Saturday, June 14, 2008

Acton U. -- A Brief Summary (and Table of Future Contents)

Today I have returned from the Acton Institute's Acton University. It was a lot of fun, I learned a lot, clarified some thoughts, and met some interesting people. On Tuesday, the day we all arrived, we heard the welcome address by the president of Acton, Rev. Robert Sirico, titled, "Thoughts on Human Dignity," where he introduced many of the ideas that would be developed in the conference sessions we would take. Keep in mind that the Acton Institute is primarily interested in the moral foundations of the free market, Christian morality especially, and Catholic moral teachings most especially. Truth, morality, and economy were emphasized -- but I will go into more details later. I plan to post something on each of the sessions I attended and then to give an overview when I'm done. That being said, let me list everything I attended:

Session 1: Christian Anthropology: Freedom and Virtue by Dr. Samuel Gregg

Session 2: Christianity and the Idea of LImited Government by Mr. Michael Miller (don't let the "Mr." fool you -- he has a M.A. in International Development, a M.A. in Philosophy, and a MBA in International Management)

Session 3: Economic Way of Thinking by Dr. Jennifer Roback Morse

Session 4: Myths About the Market (well, we got 3 out of 8, anyway) by Dr. Jay Wesley Richards

These were all required for those who were attending for the first time, and were all on the first full day, at the end of which everyone watched the Acton-produced documentary "The Birth of Freedom." The next two days were sessions of my choice.

Session 5: Economics and Human Action by Dr. Carlos Hoevel

Session 6: The Catholic Social Encyclical Tradition by Mr. Kishore Jayabalan

Session 7: Private Property: Scriptural, Moral and Economic Foundations by Mr. Michael Miller

We then had discussion groups, where we could go to talk about various topics. I was invited to go to the "Globalization: Africa" discussion group, where there was lively discussion about the relationships among Africa, the West, and globalization. After dinner we heard Lord Brian Griffiths, who was a special advisor for Margaret Thatcher (and who knew Frederick Hayek), give a talk on the Theology of Capitalism in a Fallen World. He was brilliant and funny.

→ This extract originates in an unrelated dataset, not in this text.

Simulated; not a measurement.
{"material": "amorphous Hf₀.₉Si₀.₁O₂ on GaN", "family": "amorphous insulators on GaN and silicon carbide", "design": {"channel": "GaN", "host": "Hf", "guest": "Si", "share": 0.1, "nitrogen": 0}, "what": "one periodic stack of amorphous Hf₀.₉Si₀.₁O₂ and GaN(0001), with two interfaces", "formula": "Ga120Hf32H18N120O81Si4", "method": "Quenched from the melt with the learned potential PET-MAD, and partly relaxed in r²SCAN with the channel's inner planes held. The barriers use this stack's line-up, HSE06 edges for the channel, and dielectric-dependent PBE0 edges for the vibrating glass. The channel is two mirrored halves, whose backs are capped with hydrogen and face each other across a gap.", "check_against_measurements": {"summary": "Barriers for holes were compared with 18 photoemission values from three groups, mostly of simple oxides on GaN. A change of insulator within one group's values was 0.63 eV off, against 1.03 eV for predicting no change, but among the metal oxides alone it was hardly better than predicting no change. Barriers for electrons failed the same check (1.6 eV off, no better than no change), and oxynitrides, the interface's own dipole and the other properties are unchecked.", "properties": {"barrier for holes": {"bar": "missed, with an error in a change of 0.63 eV, where 0.5 was allowed and predicting no change gives 1.03", "least_change_taken_as_resolved": "0.65 eV"}}, "failed": {"barrier for electrons": "an error in a change of 1.63 eV, against a bar of 0.50 and 1.60 for predicting no change"}}, "known_limit": "Against 12 measured cases on GaN and SiC,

Session 8: The Ethics of Capital and Interest by Mr. Jeffery Tucker (you will hear much more about this talk, since it dealt with peoples' time preferences, and I'm very interested in time. In fact, I'm very interested in pursing some of the ideas he talked about further, and combining them with other things I have read about children's time preferences in relation to education)

Session 9: Business as a Moral Enterprise by Mr. John Beckett (he's a corporate chairman)

Session 10: Economic Liberty in Catholic Social Teaching by Mr. Kishore Jayabalan

That night we had the final dinner lecture, Piety and Technique, give by Rev. Robert Sirico. I unfortunately didn't have my notebook handy, so I couldn't take notes. But the gist of the talk was that we should not replace good intentions (piety) with good technique and truth. A lot of people have a pious interest in helping people, and think that their piety is good enough. But the real question is: is what you are doing actually going to have the results you are after? Piety is no replacement for technique. While piety may help you decide to do good things for people, it is equally important that what you do will have the desired results. Thus, is and ought are deeply connected. To have true moral action, one must both have good intentions and good results.

I met many, many, many wonderful people. Who could list them all? Even if the sessions weren't as great as they were, it would have been worth going just to meet all the people I met.